Not that Souls-like stories should be clear, but GRIME goes out of its way to be profound and opaque, often when it doesn’t need to.
What we all need more of is Alex Roe’s orchestral score. Alex has been creating Souls-style music and remixing the Souls soundtrack for almost a decade, and he nails the atmosphere with GRIME. To someone who knows his style, it’s immediately apparent he’s behind the music here, but my familiarity with his compositions only enhances the experience.
At its best, the music stands level with the mainline Souls series and is thus some of Alex’s best work. Check out his YouTube channel for some great tunes.
GRIME Review — The Bottom Line
- Some of the best bosses in a Souls-like out there
- Amazing music and atmosphere
- Engaging and immersive world that manages to astound and discuss at equal measure
- Too much precision platforming and less than adequate controls
- A story that tries too hard to be mysterious
- Extra padding for the sake of playtime
GRIME is worth every second of your time, even with the middle section from hell.
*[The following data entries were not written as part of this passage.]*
Calculations on the vanadium molybdenum tantalum selenide VMo₂TaSe₈ (space group P3m1, trigonal) (+0.75% [112̄0] uniaxial strain) with r²SCAN+rVV10 yield an average transverse strain of -0.167 %.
Computed values

Within r2SCAN, HfTaB$_{2}$ (hafnium tantalum boride) [Amm2] is found to have a small-sphere absorption in water over the 400–700 nm range of 14 μm²/μm³ and a small-sphere absorption in water over the 700–1350 nm range of 5.1 μm²/μm³.
Within HSE06, orthorhombic lithium copper vanadate is found to have a calculated minimum vertical gap between the valence and conduction bands of 3.46 eV. As measured, it has an optical gap of 2.15 eV (single crystal, along b, ellipsometry on cooling).
Within r2SCAN+rVV10, C12H19BiCl2N2 [P-1] is found to have a mean atomic volume of 10 Å^3/atom.
Within r2SCAN, the Mn-Fe compound Mn$_{2}$Fe$_{5}$ [P$\bar{1}$] is found to have a density of states at the Fermi level of 0.72 per eV per atom.
PON$_{3}$H$_{6}$ [P2$_{1}$/c] was studied in r2SCAN+rVV10, where its m$_{e}$* at 11° from c equals 0.49 m0, its effective electron mass in the b direction equals 0.51 m0 and its electron effective mass at 11° from the normal to the bc plane equals 0.55 m0.
CaRu2Zn2C [P4/mmm] was studied in r2SCAN, where its K$_{0}$ equals 143 GPa.
K$_{2}$LiLaBr$_{6}$ (potassium lithium lanthanum bromide) [P2$_{1}$/c] was studied in HSE06, where its calculated energy gap equals 5.7 eV.
Within r2SCAN+rVV10, Pb2HgO2Br2 [C2/m] is found to have a Pb-site V$_{zz}$ of 25.1 ×10²¹ V/m², an EFG asymmetry parameter η at the Pb site of 0.98, an O-site V$_{zz}$ of 7.65 ×10²¹ V/m², an EFG asymmetry parameter η at the O site of 0.08, an abs(C$_{Q}$) for O of 4.73 MHz and a position of the highest-frequency peak in the oxygen NQR spectrum of 1.42 MHz.
ordered In$_{1.5}$Al$_{0.5}$O$_{3}$ [R$\bar{3}$] was studied in r2SCAN, where its hole effective mass m$_{h}$* in the (001) plane equals 4.2 m0 and its c-axis hole mass m$_{h}$,c equals 3.2 m0.
Within r2SCAN, the Y-Mg-Pd compound YMg$_{5}$Pd$_{2}$ [Immm] is found to have an Y-4d N(E$_{F}$) per eV per Y atom of 1.08 and a Pd-4d N(E$_{F}$) per eV per Pd atom of 0.12.
Within r2SCAN+U+rVV10, VCl$_{4}$ (vanadium tetrachloride) [P$\bar{1}$] is found to have a formation energy of -1.2 eV per atom.
Within r2SCAN, the Ho-Co-Ga compound HoCo3Ga2 [P6/mmm, #191] is found to have an average Bader charge of Ho of 1.56 e, an average Bader charge of Co of -0.43 e and an average Bader charge of Ga of -0.14 e.
Within r2SCAN, MnFeAl [I4mm] is found to have a formation energy of -0.1 eV per atom.
Within r2SCAN, Ba$_{2}$PuTaO$_{6}$ (barium plutonium tantalum oxide) [C2/m] is found to have a ΔE$_{hull}$ of 0.0 meV atom⁻¹, a cohesive energy of 6.56 eV per atom, a ρ of 8.40 g/cm3 and a DFT+SOC formation energy of -3.315 eV per atom.
Within r2SCAN, Pt$_{5}$HgP (platinum mercury phosphide) [P4/mmm] (remark: metallic, and in good metals electrons carry most of the heat) is found to have a κ$_{e}$ at 300 K (Wiedemann–Franz, PBEsol+SOC) of 34 W/(m·K), a B/G of 3.82, a speed of longitudinal sound waves of 4.04 km/s, a transverse acoustic velocity of 1.78 km/s, an average sound velocity of 2.01 km/s, a characteristic Debye temperature Θ of 238 K and a minimum lattice thermal conductivity of 0.67 W/(m·K).
Within r2SCAN, ordered Rb$_{0.5}$K$_{1.5}$CrO$_{4}$ [P$\bar{3}$m1] is found to have a ΔE$_{hull}$ of 56 meV atom⁻¹, a cohesive energy of 4.45 eV per atom and a ρ of 2.77 g/cm3.
Mg$_{2}$TaPd$_{3}$Sb$_{3}$ (magnesium tantalum palladium antimonide) [Cc] was studied in r2SCAN, where its Ta 5d PDOS per atom integrated over occupied states equals 3.9, its occupied Ta 5d band centre relative to the VBM equals -2.93 eV, its Pd 4d PDOS per atom integrated over occupied states equals 9.3, its occupied Pd 4d band centre relative to the VBM equals -4.35 eV, its Sb 5s PDOS per atom integrated over occupied states equals 1.6 and its occupied Sb 5s band centre relative to the VBM equals -10.20 eV.
Within r2SCAN, Y$_{4}$C$_{3}$ (yttrium carbide) [I$\bar{4}$3d] is found to have an Y-site V$_{zz}$ of 4.21 ×10²¹ V/m², an EFG asymmetry parameter η at the Y site of 0.00, a C-site V$_{zz}$ of 2.36 ×10²¹ V/m² and an EFG asymmetry parameter η at the C site of 0.00.
C$_{16}$H$_{12}$F$_{4}$N$_{2}$ [P2$_{1}$/c] was studied in HSE06, where its calculated energy gap equals 4.2 eV.
Tl2Ag2MnO6 [C2/m] was studied in r2SCAN, where its average Bader charge of Tl equals 1.57 e, its average Bader charge of Ag equals 0.60 e, its average Bader charge of Mn equals 1.98 e and its average Bader charge of O equals -1.06 e.
FeSe$_{2}$O$_{5}$ [C2/c] was studied in r2SCAN+U, where its ΔE$_{hull}$ equals 40 meV atom⁻¹ and its ρ equals 4.41 g/cm3.
Within r2SCAN, the Mg-Pd compound Mg$_{5}$Pd$_{3}$ [I4/mcm] is found to have an unscreened Drude plasma energy of 5.76 eV, a lowest principal unscreened plasma frequency of 5.60 eV, a ħω of the lowest plasmon of 9.46 eV, a −Re(ε)/Im(ε) at a wavelength of 633 nm of 1.8, a solar absorptance α$_{s}$ (opaque) of 22 % and a VLT (10 nm film) of 43 %.
LaAcTh2As4 [P2/m] was studied in r2SCAN+rVV10, where its density of states at the Fermi level with spin-orbit coupling equals 0.40 per eV per atom.
Within r2SCAN, In$_{3}$AgPtIrY$_{3}$ [P$\bar{6}$] is found to have a d$_{NN}$(Ag–In) of 2.81 Å, a d$_{NN}$(Ir–In) of 2.87 Å, a d$_{NN}$(Pt–In) of 2.87 Å and a d$_{NN}$(Y–Ir) of 2.97 Å.
MnRh2O6 [P42/mnm] was studied in r2SCAN+U, where its C11 equals 284 GPa, its C12 equals 247 GPa, its C13 equals 174 GPa, its C33 equals 497 GPa, its C44 equals 124 GPa and its C66 equals 231 GPa.
SrCu2Au10 [Fmmm] was studied in r2SCAN, where its mean Sr Bader volume equals 17.5 Å³, its mean Cu Bader volume equals 11.6 Å³ and its mean Au Bader volume equals 19.7 Å³.
Within r2SCAN+rVV10, C$_{7}$H$_{4}$AgNO$_{5}$ [P2$_{1}$/c] is found to have a mean Ag Bader volume of 18.3 Å³, a mean C Bader volume of 8.7 Å³, a mean O Bader volume of 15.2 Å³, a mean N Bader volume of 7.0 Å³ and a mean H Bader volume of 4.6 Å³.
Within r2SCAN, the Zr-Ir-Cu compound Zr$_{4}$IrCu [Cmmm] is found to have a real part of the dielectric constant at a wavelength of 633 nm of -2.6 and an imaginary part of the relative permittivity at 633 nm of 27.
SiNCl [Pca2$_{1}$] was studied in r2SCAN with spin–orbit coupling, where its valence-band spin splitting equals 9 meV, its valence-band spin-splitting strength α$_{v}$ equals 0.10 eV Å and its CB spin splitting equals 0.00 meV.
Within r2SCAN, Ca2Ir2Ge2C [C2/m] is found to have a C46 of 3.5 GPa.
C24H20I2N4O10 [P-1] was studied in r2SCAN+rVV10, where its ΔE$_{hull}$ equals 327 meV atom⁻¹, its cohesive energy equals 4.96 eV per atom, its ρ equals 2.08 g/cm3 and its DFT+SOC formation energy equals -0.251 eV per atom.
the Ag-Ga-Al compound Ag$_{3}$GaAl$_{2}$ [P2$_{1}$/m] was studied in r2SCAN, where its formation energy equals 0.0 eV per atom.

Its bosses and music alone are worth the price of admission, but you’ve got an impressively built Metroidvania with RPG and Souls-like elements here, as well.
It rewards exploration and finds new ways to challenges players at every turn, and some of its unique mechanics stand shoulder to shoulder with other titans of any of its influences.
[Note: GameSkinny provided the copy of GRIME used for this review.]